1. Wipro to have 50% US employees as locals

Wipro to have 50% US employees as locals

Wipro expects to have more than 50% of its staff in the US to be local employees during the first quarter of FY18, a trend followed by an increasing number of Indian technology companies to combat a rising protectionist stance in America and become visa independent firms.

By: | Bengaluru | Published: April 26, 2017 7:05 AM

Wipro expects to have more than 50% of its staff in the US to be local employees during the first quarter of FY18, a trend followed by an increasing number of Indian technology companies to combat a rising protectionist stance in America and become visa independent firms.

The IT major will also be adding two more major multi-client delivery centre in Mountain View, California. They have also added another centre in Michigan. The US accounts for around 55% Wipro’s revenues. Wipro, which has provided a disappointing guidance of flat to -2%, for the first quarter of the fiscal, may end up becoming the first major Indian software firm to report a decline in revenue growth, in many years.

Wipro CEO Abidali Neemuchwala said, “FY17 saw immense progress in localization in all our key markets. We have been significantly investing in US, in terms of increased hiring, setting up delivery centres and focusing our sustainability initiatives specifically in the area of education.”

Given the protectionist stance of the US government under President Donald Trump, increasing number of Indian IT companies have announced plans of increasing their local hiring in the US. This also comes in the backdrop of new regulations governing the H-1B visa programme, which is likely to hurt the Indian IT companies.

Its rival Infosys also has plans to focus more on local hiring in the US which include setting up of development and training centres. U B Pravin Rao, COO, Infosys during a recent conference call said, “We are closely monitoring the overall situation with respect to visa… in the last 24 months, we have focused on increasing our presence in the US with a lot more local hiring.” The North American market accounted for over 60% of Infosys’ $10.2 billion revenue in the 2016-17 fiscal.

Tata Consultancy Services’ (TCS) CEO Rajesh Gopinathan in a recent investor call said that the company is unperturbed by the possible H-1B visa restrictions and it is willing to make “changes accordingly.” TCS recruited over 11,500 people outside India during 2016-17, including graduates from engineering and B-schools in the US, as it ramps up local hiring in offshore markets to tackle visa-related challenges.

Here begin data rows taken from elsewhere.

Relaxed structures from a DFT study of interstitial C in AlAs (F-43m)

They can include metastable forms and reference structures, such as a clean host or a free molecule. Learned potentials proposed many of the starting structures, and made any amorphous part.

A periodic cell (Al27As27C, charge +2), relaxed in r2SCAN:
55
Lattice="-8.5181 0 8.5181 0 8.5181 8.5181 -8.5181 8.5181 0" pbc="T T T"
Al -0.12 0.082 0.107
Al -0.149 2.722 2.747
Al -2.793 5.625 2.875
Al -5.36 8.19 3.18
As -9.985 9.882 4.245
As -4.271 4.251 4.254
As -7.141 7.07 4.291
Al -2.789 2.855 5.629
Al -5.678 5.665 5.678
Al -8.544 8.534 5.697
Al -2.794 8.464 5.725
Al -5.758 11.379 5.674
As -12.711 9.913 7.031
As -7.134 4.279 7.082
As -9.954 7.09 7.085
As -4.274 7.093 7.101
As -7.116 9.932 7.096
As -9.925 12.775 7.095
Al -5.341 3.158 8.204
Al -8.538 5.7 8.525
Al -2.794 5.712 8.487
Al -11.309 8.527 8.52
Al -5.697 8.52 8.515
Al -8.516 11.354 8.517
Al -2.936 11.385 8.49
Al -5.748 14.203 8.509
As -9.981 4.252 9.876
As -12.729 7.043 9.904
As -7.115 7.102 9.925
As -14.597 9.915 9.919
As -9.924 9.937 9.945
As -4.288 9.938 9.928
As -7.114 12.776 9.941
C -16.369 9.922 9.965
As -12.712 12.842 9.994
As -9.978 15.619 9.991
Al -5.692 11.351 11.347
Al -8.531 14.176 11.342
Al -5.748 5.676 11.363
Al -8.511 8.512 11.359
Al -2.93 8.496 11.373
Al -11.281 11.367 11.361
As -15.697 12.703 12.688
As -9.927 7.096 12.777
As -7.11 9.947 12.771
As -12.719 10 12.838
As -9.939 12.809 12.805
As -12.854 15.601 12.794
Al -5.733 8.523 14.203
Al -8.521 11.35 14.172
Al -17.027 14.19 14.197
Al -11.404 14.211 14.197
As -9.976 10.004 15.616
As -12.854 12.81 15.587
As -15.676 15.701 15.687

A periodic cell (Al27As27C, charge +4), relaxed in r2SCAN:
55
Lattice="-8.5181 0 8.5181 0 8.5181 8.5181 -8.5181 8.5181 0" pbc="T T T"
Al -2.982 3.035 0.214
Al -5.659 2.835 2.855
Al -2.904 5.755 2.885
Al -5.664 8.42 2.863
Al -11.362 8.529 2.867
Al -0.185 3.026 2.98
As -7.141 7.111 4.24
As -4.255 4.269 4.267
As -9.941 9.931 4.269
Al -8.295 3.044 5.527
Al -3.005 8.347 5.508
Al -5.625 5.755 5.63
Al -2.85 2.836 5.679
Al -11.351 5.71 5.687
Al -14.176 8.528 5.67
Al -8.521 8.533 5.695
Al -5.707 11.318 5.703
Al -8.551 14.107 5.661
As -7.062 4.408 7.097
As -9.952 7.128 7.088
As -12.781 9.928 7.097
As -7.102 9.925 7.102
As -9.935 12.73 7.104
As -4.229 7.12 7.161
Al -5.549 3.014 8.352
Al -8.515 5.791 8.522
Al -11.35 8.534 8.513
Al -5.693 8.546 8.528
Al -8.515 11.322 8.522
Al -11.37 14.106 8.499
Al -5.648 14.093 8.545
Al -8.514 16.389 8.524
C -8.449 1.342 8.582
As -12.812 7.115 9.888
As -9.939 9.925 9.932
As -15.701 10.219 9.864
As -7.093 12.724 9.945
As -9.95 4.41 9.967
As -7.079 7.133 9.956
As -4.249 9.918 9.955
As -12.784 12.778 9.992
As -10.024 15.456 10.049
Al -8.513 8.545 11.337
Al -11.337 11.32 11.325
Al -5.676 5.725 11.363
Al -8.484 14.096 11.395
As -12.816 9.968 12.738
As -9.887 7.113 12.793
As -7.084 9.919 12.778
As -9.992 12.748 12.794
As -15.564 12.776 12.774
As -12.768 15.631 12.787
As -15.514 15.454 15.524
As -12.758 12.748 15.564
As -9.697 10.267 15.857

A periodic cell (Al27As27C), relaxed in r2SCAN:
55
Lattice="-8.5181 0 8.5181 0 8.5181 8.5181 -8.5181 8.5181 0" pbc="T T T"
Al -2.798 2.786 0.028
Al -2.845 5.685 2.853
Al -8.861 11.58 3.454
As -7.096 7.13 4.141
As -4.279 4.256 4.233
As -10.103 9.821 4.423
Al -5.706 5.673 5.644
Al -2.909 2.865 5.726
Al -8.49 8.459 5.674
Al -5.739 11.398 5.694
Al -0.098 5.884 5.832
As -12.735 9.839 7.018
As -7.043 4.153 7.104
As -9.869 6.982 7.079
As -4.291 7.114 7.061
As -7.116 9.921 7.088
As -9.961 12.808 7.101
Al -11.29 8.455 8.432
Al -8.451 5.581 8.526
Al -2.818 5.734 8.507
Al -5.7 8.492 8.512
Al -14.216 11.023 8.49
Al -8.537 11.354 8.494
Al -16.759 8.642 8.658
C -15.277 9.629 9.53
As -12.723 7.041 9.839
As -12.805 12.744 9.788
As -7.106 7.061 9.937
As -9.952 9.916 9.892
As -4.272 9.912 9.93
As -7.102 12.768 9.903
As -9.861 15.698 9.909
As -9.893 4.205 10.008
As -15.382 10.957 10.865
Al -14.327 8.476 10.978
Al -8.529 8.513 11.328
Al -2.867 8.466 11.328
Al -5.694 11.338 11.331
Al -11.4 11.381 11.255
Al -14.241 14.063 11.302
Al -8.543 14.18 11.321
As -12.963 9.997 12.602
As -7.094 9.909 12.749
As -9.946 12.727 12.72
As -12.786 15.511 12.702
As -10.003 7.175 12.773
As -15.689 13.029 13.031
Al -14.174 16.966 14.118
Al -11.441 8.588 14.178
Al -8.516 11.339 14.171
Al -11.34 14.145 14.154
As -9.881 9.918 15.644
As -12.724 12.723 15.614
As -15.574 15.677 15.663
Al -14.183 14.144 16.976

A periodic cell (Al27As27C, atomic moments summing to 1 μB), relaxed in r2SCAN:
55
Lattice="-8.5181 0 8.5181 0 8.5181 8.5181 -8.5181 8.5181 0" pbc="T T T"
Al -2.893 5.723 2.869
Al -0.377 3.265 3.248
As -7.074 7.133 4.144
As -4.289 4.256 4.254
As -9.997 9.933 4.31
Al -8.474 8.501 5.63
Al -5.704 11.342 5.65
Al -2.877 2.859 5.708
Al -5.711 5.671 5.665
Al -2.873 8.549 5.704
Al -0.087 5.817 5.835
As -9.875 7.037 7.033
As -12.715 9.84 7.017
As -7.064 4.155 7.119
As -4.284 7.088 7.099
As -7.11 9.933 7.087
As -9.986 12.794 7.153
Al -8.48 5.623 8.497
Al -11.29 8.449 8.452
Al -5.699 8.498 8.51
Al -14.255 10.988 8.457
Al -8.533 11.341 8.515
Al -2.834 11.322 8.509
Al -2.878 5.69 8.565
Al -16.772 8.613 8.617
C -15.24 9.522 9.504
As -12.726 7.041 9.848
As -10.027 4.338 9.925
As -7.111 7.07 9.929
As -9.953 9.91 9.915
As -4.271 9.925 9.923
As -12.88 12.666 9.889
As -7.099 12.768 9.915
As -9.872 15.675 9.915
As -15.455 10.866 10.797
Al -14.26 8.498 11.01
Al -8.529 8.501 11.345
Al -2.832 8.507 11.323
Al -11.397 11.324 11.331
Al -5.695 11.336 11.341
Al -8.531 14.185 11.336
Al -14.234 14.149 11.353
As -12.849 9.889 12.696
As -9.935 12.728 12.729
As -12.754 15.566 12.721
As -9.976 7.146 12.8
As -7.102 9.912 12.765
As -15.676 12.991 13.007
Al -11.337 14.147 14.149
Al -14.177 16.975 14.134
Al -8.528 11.335 14.19
As -12.756 12.735 15.577
As -15.58 15.647 15.642
As -9.873 9.914 15.674
Al -14.18 14.145 16.986

A periodic cell (Al27As27C, charge -2), relaxed in r2SCAN:
55
Lattice="-8.5181 0 8.5181 0 8.5181 8.5181 -8.5181 8.5181 0" pbc="T T T"
Al -0.27 0.351 0.262
Al -2.946 0.021 2.946
As -4.226 4.214 4.229
As -7.06 7.077 4.177
As -9.929 9.935 4.25
Al -5.622 5.675 5.619
Al -8.482 8.485 5.618
Al -11.348 11.301 5.711
As -9.909 7.069 7.043
As -12.837 9.835 7.05
As -7.042 9.89 7.037
As -9.837 12.738 6.998
As -7.054 4.266 7.051
As -4.183 7.077 7.058
As -8.054 15.364 8.082
Al -11.175 14.211 8.445
Al -8.483 5.67 8.482
Al -11.35 8.486 8.481
Al -5.623 8.486 8.479
Al -8.467 11.325 8.472
Al -14.148 11.355 8.472
As -12.801 7.035 9.825
As -6.983 12.726 9.84
As -12.679 12.767 9.842
As -9.917 4.261 9.914
As -7.046 7.07 9.908
As -9.88 9.882 9.887
As -4.252 9.932 9.927
As -15.572 10.057 9.986
As -10.101 15.673 10.098
Al -8.436 14.212 11.157
Al -11.333 5.683 11.339
Al -14.166 8.484 11.262
Al -11.29 11.328 11.291
Al -14.123 14.13 11.299
Al -8.478 8.483 11.359
Al -5.702 11.295 11.355
Al -17.02 11.398 11.388
As -12.701 9.878 12.699
As -15.545 12.741 12.732
As -9.84 12.77 12.67
As -9.821 7.03 12.812
As -7.045 9.834 12.844
As -12.789 15.558 12.784
Al -14.119 11.302 14.12
Al -8.474 11.355 14.144
Al -11.298 14.13 14.115
Al -11.266 8.485 14.164
Al -16.661 14.302 14.286
Al -14.301 16.722 14.31
C -15.123 15.21 15.139
As -12.724 12.737 15.542
As -9.989 10.057 15.569
Al -14.265 14.299 16.669
Al -11.388 11.395 17.019

A periodic cell (Al27As27C, charge -1, atomic moments summing to 0.5 μB), relaxed in r2SCAN:
55
Lattice="-8.5181 0 8.5181 0 8.5181 8.5181 -8.5181 8.5181 0" pbc="T T T"
Al -0.248 0.386 0.396
Al -2.974 0.043 2.948
As -4.236 4.232 4.215
As -7.061 7.082 4.206
As -9.933 9.935 4.245
Al -8.458 2.809 5.649
Al -5.625 5.669 5.634
Al -8.487 8.498 5.629
Al -11.366 11.302 5.682
As -9.903 7.07 7.043
As -12.83 9.834 7.049
As -7.045 9.908 7.038
As -9.855 12.744 6.974
As -7.05 4.255 7.059
As -4.193 7.074 7.07
As -8.119 15.422 7.978
Al -8.485 11.342 8.448
Al -11.193 14.202 8.447
Al -8.478 5.667 8.478
Al -11.338 8.49 8.474
Al -5.634 8.492 8.477
Al -14.137 11.352 8.47
As -12.799 7.036 9.812
As -12.664 12.754 9.845
As -7.048 12.825 9.804
As -9.908 4.255 9.907
As -7.042 7.067 9.901
As -9.871 9.888 9.877
As -4.275 9.955 9.917
As -15.517 10.065 10.036
As -10.114 15.676 10.111
Al -11.328 5.677 11.326
Al -14.139 8.467 11.299
Al -8.472 8.481 11.344
Al -11.284 11.311 11.293
Al -5.715 11.357 11.324
Al -14.107 14.134 11.277
Al -8.486 14.212 11.259
Al -17.023 11.396 11.389
As -12.668 9.855 12.721
As -15.506 12.717 12.703
As -9.851 12.736 12.705
As -9.806 7.015 12.797
As -7.042 9.848 12.813
As -12.797 15.557 12.789
Al -14.109 11.278 14.111
Al -11.288 14.145 14.112
Al -11.25 8.45 14.18
Al -16.665 14.218 14.221
Al -14.295 16.732 14.306
C -15.204 15.24 15.17
As -12.707 12.723 15.516
As -9.953 10 15.601
Al -14.214 14.274 16.645
Al -11.372 11.381 17.018

A periodic cell (Al27As27C, charge +1, atomic moments summing to 0.5 μB), relaxed in r2SCAN:
55
Lattice="-8.5181 0 8.5181 0 8.5181 8.5181 -8.5181 8.5181 0" pbc="T T T"
Al -0.172 0.096 0.132
Al -0.198 2.764 2.726
Al -2.788 5.628 2.875
Al -5.406 8.247 3.021
As -4.26 4.255 4.266
As -7.109 7.08 4.259
As -9.987 9.903 4.255
Al -5.746 11.365 5.638
Al -5.708 0.014 5.715
Al -8.508 2.83 5.68
Al -5.683 5.665 5.683
Al -8.523 8.535 5.663
Al -2.815 8.482 5.703
Al -11.311 11.372 5.652
As -7.098 4.253 7.112
As -9.924 7.092 7.068
As -4.268 7.095 7.097
As -12.685 9.919 7.05
As -7.109 9.937 7.086
As -9.92 12.789 7.101
Al -5.389 3.042 8.342
Al -8.517 5.694 8.516
Al -2.803 5.712 8.504
Al -11.295 8.507 8.518
Al -5.689 8.523 8.51
Al -8.509 11.358 8.514
Al -2.921 11.389 8.483
Al -5.71 14.206 8.514
As -9.993 4.288 9.866
As -12.67 7.001 9.908
As -7.104 7.105 9.93
As -14.746 9.868 9.908
As -9.912 9.936 9.944
As -4.278 9.941 9.929
As -7.098 12.778 9.94
C -16.548 9.975 9.954
As -12.691 12.852 9.989
As -9.987 15.602 9.996
Al -8.524 14.176 11.348
Al -5.725 5.671 11.364
Al -8.504 8.514 11.369
Al -2.916 8.499 11.382
Al -11.294 11.362 11.361
Al -5.679 11.354 11.356
As -15.701 12.715 12.684
As -9.92 7.095 12.787
As -7.095 9.944 12.785
As -12.728 9.972 12.805
As -9.925 12.791 12.806
As -12.845 15.604 12.805
Al -17.009 14.207 14.214
Al -11.385 14.203 14.193
As -9.989 9.989 15.598
As -12.852 12.797 15.566
As -15.664 15.718 15.722

A periodic cell (Al27As27C, charge +2), relaxed in r2SCAN:
55
Lattice="-8.5181 0 8.5181 0 8.5181 8.5181 -8.5181 8.5181 0" pbc="T T T"
Al -5.713 2.891 2.933
Al -2.897 5.703 2.884
As -7.115 7.059 4.213
As -10.039 10.03 4.219
As -4.29 4.306 4.335
Al -8.854 8.254 5.388
Al -5.73 5.7 5.745
Al -2.903 8.542 5.729
Al -2.888 2.887 5.761
Al -0.071 5.696 5.754
As -7.091 9.936 6.203
As -7.151 4.264 7.11
As -10.005 7.1 7.144
As -12.823 9.952 7.115
As -4.392 7.206 7.161
As -9.906 12.719 7.191
C -7.18 9.951 7.974
Al -5.721 2.857 8.517
Al -8.556 5.662 8.521
Al -2.892 5.7 8.509
Al -11.431 8.549 8.544
Al -0.052 8.538 8.51
Al -2.866 11.366 8.517
Al -5.738 14.244 8.528
Al -5.812 8.59 8.69
Al -8.507 11.283 8.716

On the various new regulations governing the movement of technology professionals especially through H-1B visas, Neemuchwala said, “Mobility is essential to global trade and should not be discriminatory.” He also added that they are closely engaged with Nasscom and government to deal with these new regulations.

There is a strong perception in the US that Indian IT firms account for majority share of the 65,000 H-1B visas given out annually. However, Nasscom has rebutted these allegations by stating that Indian IT firms account for less than 20% of the total H-1B visas.